Eating For The Future

Eating For The Future
Sunday, January 28, 2007-3:36AM EST

If ignorance is bliss why aren't more people happy?I figure that at 35 it’s not too late for me to really take charge of my health. Certain conditions known to creep up on African-Americans at my age have been on my mind lately. I’d like to avoid them if possible so I’ve been tossing around different thoughts about how to better care for myself with better nutritional choices. I don’t plan to diet but to think about the long term effects of my food choices. Today I got this awful craving for something sweet and I swear I could smell chocolate. There is no chocolate in my house at this time and the closest place it could be is about a block away. I doubt I smelled chocolate coming from the quickie mart but it didn’t stop me from peaking out the window to see if the Hostess truck arrived yet.

I think about my cholesterol levels and about my blood pressure quite often. At this point I don’t have issues with that but it doesn’t mean I should ignore the fact that I can do something to avoid having those issues. In my family diabetes is thick. The only two people that don’t have it are me and my younger brother. A doctor once told me that he thought my food choices helped to stave off diabetes then but my food choices now invite it. I was a vegetarian from the age of 8 until 33 I think it was.

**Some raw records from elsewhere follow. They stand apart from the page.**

1. tetragonal W₂Al (I4/mcm): GGA-PBEsol room-temperature resistivity 56.3 μΩ-cm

| compound | symmetry | theory | reaction energy for F2 evolution [eV per molecule] | weight fraction released as F2 in the first step [%] |
|---|---|---|---|---|
| TiPdF8 | Imm2, No. 44 | r2SCAN | 1.76 | 6.2 |
| RbFeF4 | Pbcm | r²SCAN+U | 6.16 | 4.4 |
| CoNa2F6 | P42/mnm, No. 136 | r²SCAN+U | 1.26 | 8.7 |
| TiAgRbF6 | P312, No. 149 | r2SCAN | 4.70 | 2.7 |
| SrNiF6 | R-3m | r2SCAN | 2.28 | 7.3 |
| PdBaF6 | R-3m, No. 166 | r2SCAN | 3.99 | 10.6 |
| VKCs2F6 | Fm-3m, No. 225 | r²SCAN+U | 9.77 | 12.1 |
| BiCaF7 | Pmmn, No. 59 | r2SCAN | 1.61 | 9.9 |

I’ve lost some of the good eating habits I use to have. In two years I’ve lost those good eating habits. My how time flies when you’re eating cream pies. Even though it is not possible for me to go back to the life style that I dearly loved I can pick up the good eating habits again. I can long for the Hostess guy but I don’t have to walk over there and buy it. I can just pretend to smell him a block away and laugh while I do it then celebrate because I made a good choice for my future.

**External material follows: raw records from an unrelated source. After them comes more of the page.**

DFT results

Compound	Symmetry	System	Method	Remark	Result	measured
YSO	#8	-	MACE-MPA-0 (machine-learned potential)	-	min. optical phonon freq. at Γ (imag. as negative) 89.35 cm⁻¹	-
AgZn₅	#189	-	HSE12s	-	min. optical phonon freq. at Γ (imag. as negative) 96.27 cm⁻¹	-
AgPS3	Immm	-	PBEsol	doubtful: it relaxed to a cell whose proportions differ from the given one's by over 8%	min. optical phonon freq. at Γ (imag. as negative) -120.7 cm⁻¹; orientationally averaged electronic relative permittivity εr,∞ 6.036; strong optical absorption onset E_onset at 10 μm⁻¹ 2.294 eV; reflectance (589 nm) 24.54 %; n at 589 nm 2.924; k (589 nm) 0.322	-
Rh₂PbAs	#26	-	PBEsol	-	min. optical phonon freq. at Γ (imag. as negative) 66.15 cm⁻¹	-
V₇Zn	#139	-	PET-OMat-S (machine-learned potential)	-	min. optical phonon freq. at Γ (imag. as negative) 120.0 cm⁻¹	-
AlAs	-	biaxially strained by -3% in the (001) plane	PBEsol	-	min. optical phonon freq. at Γ (imag. as negative) 362.2 cm⁻¹; orientationally averaged electronic relative permittivity εr,∞ 9.470; mean long-wavelength refractive index 3.077; birefringence Δn (ne − no) 0.057	unstrained AlAs (F-43m): electronic permittivity 8.16 (300 K); unstrained AlAs (sphalerite, F-43m): refractive index 3.2 (at 540 nm)
VFe₂	#227	-	MACE-MPA-0 (machine-learned potential)	-	min. optical phonon freq. at Γ (imag. as negative) 81.96 cm⁻¹	-
TiMoNiAl₅	#3	-	PET-OMat-S (machine-learned potential)	-	min. optical phonon freq. at Γ (imag. as negative) 101.5 cm⁻¹	-
Co₃Ni₃Cu	#8	-	MACE-MPA-0 (machine-learned potential)	-	min. optical phonon freq. at Γ (imag. as negative) 128.9 cm⁻¹	-
In2GaAl5N8	Cm	-	PBEsol	-	min. optical phonon freq. at Γ (imag. as negative) 89.48 cm⁻¹; orientationally averaged electronic relative permittivity εr,∞ 5.463; mean long-wavelength refractive index 2.337	-
CaGaNO	#29	-	MACE-MPA-0 (machine-learned potential)	-	min. optical phonon freq. at Γ (imag. as negative) 92.96 cm⁻¹	-
Ag4Pt4Bi	I4/mmm	-	PET-OMat-S (machine-learned potential)	-	min. optical phonon freq. at Γ (imag. as negative) 65.80 cm⁻¹	-
LiNi₅	#189	-	MACE-MPA-0 (machine-learned potential)	-	min. optical phonon freq. at Γ (imag. as negative) 132.7 cm⁻¹	-
C₅FeO₅	#15	1.5 GPa	r²SCAN+D3(BJ)	-	min. optical phonon freq. at Γ (imag. as negative) 45.01 cm⁻¹	-
KPtH₃	#194	-	HISS	-	min. optical phonon freq. at Γ (imag. as negative) -937.7 cm⁻¹	-
C₃H₃N₃S₃	#2	-	r²SCAN+D3(BJ)	-	min. optical phonon freq. at Γ (imag. as negative) 23.09 cm⁻¹	-
K₂CP₂	#12	-	MACE-MPA-0 (machine-learned potential)	-	min. optical phonon freq. at Γ (imag. as negative) 17.17 cm⁻¹	-
K₂CaBr₄	#139	-	PBEsol	-	min. optical phonon freq. at Γ (imag. as negative) -35.67 cm⁻¹; orientationally averaged electronic relative permittivity εr,∞ 2.769; mean long-wavelength refractive index 1.664; birefringence Δn (ne − no) -0.005	-
YB₂C	#51	-	PET-OMat-S (machine-learned potential)	-	min. optical phonon freq. at Γ (imag. as negative) 159.5 cm⁻¹	-
PdV₇Ge₄	#164	-	MACE-MPA-0 (machine-learned potential)	-	min. optical phonon freq. at Γ (imag. as negative) 43.03 cm⁻¹	-
Sc₂TaCo₂	#65	-	MACE-MPA-0 (machine-learned potential)	-	min. optical phonon freq. at Γ (imag. as negative) 36.82 cm⁻¹	-
Pd₂Ir₃Ni₂	#160	-	SevenNet-0 (machine-learned potential)	-	min. optical phonon freq. at Γ (imag. as negative) 33.12 cm⁻¹	-
In₃Al₂As₅	#12	-	PET-OMat-S (machine-learned potential)	-	min. optical phonon freq. at Γ (imag. as negative) 38.46 cm⁻¹	-
Cu₃PSe₄	#121	-	vdW-DF	-	min. optical phonon freq. at Γ (imag. as negative) 36.27 cm⁻¹	-
Mo₂Cr₃	#139	-	SevenNet-0 (machine-learned potential)	-	min. optical phonon freq. at Γ (imag. as negative) 61.99 cm⁻¹	-
Y₆ScGaN₈	#10	-	MACE-MPA-0 (machine-learned potential)	-	min. optical phonon freq. at Γ (imag. as negative) -99.99 cm⁻¹	-
LiAgAl₂Se₄	#121	-	PET-MAD-S 1.6 (machine-learned potential)	-	min. optical phonon freq. at Γ (imag. as negative) 59.98 cm⁻¹	-
Lu3O4Br	P4/mmm	-	PET-MAD-S 1.6 (machine-learned potential)	-	min. optical phonon freq. at Γ (imag. as negative) -35.20 cm⁻¹	-
Mn₃AgAl₄	#47	-	PET-OMat-S (machine-learned potential)	-	min. optical phonon freq. at Γ (imag. as negative) -81.16 cm⁻¹	-
Cs₂Pb₂STe₂	#12	-	MACE-MPA-0+D3(BJ) (machine-learned potential)	-	min. optical phonon freq. at Γ (imag. as negative) 10.62 cm⁻¹	-
GeSi₅	#164	-	Tersoff (force field)	-	min. optical phonon freq. at Γ (imag. as negative) 63.91 cm⁻¹	-
TaW₂C	#65	-	PET-OMat-S (machine-learned potential)	-	min. optical phonon freq. at Γ (imag. as negative) 66.30 cm⁻¹	-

A friend of mine has a little sticker that she sends on the back of post cards and gifts. It says not to give up five minutes before your miracle happens. A nice man once put it, “Don’t give up forever for a moment.” This applies to my eating in that I can use such reasoning to walk away from over eating or simply not eating at all. If my goal is to have a healthier future then is it worth it for me to risk that health for one moment with a Twinkie or a Ding-Dong or say hot chocolate cake with thick icing and a side of ice cream with hot fudge topping, nuts and a cherry on top? Okay, I need to stop with that crap because I’m weakening as I speak. My point is, I’ll enjoy it for the moment but in the long run it may come back to bite me. I’m only 35, it’s not too late for me to make strong choices for my future in the way of nutrition. I intend to do that this year. I started about two weeks ago actually. I haven’t frequented said quickie mart to the extent that I use to. Oh yes, and I watch my posture as I sit in my chair at the desk. That’s another thing I started doing.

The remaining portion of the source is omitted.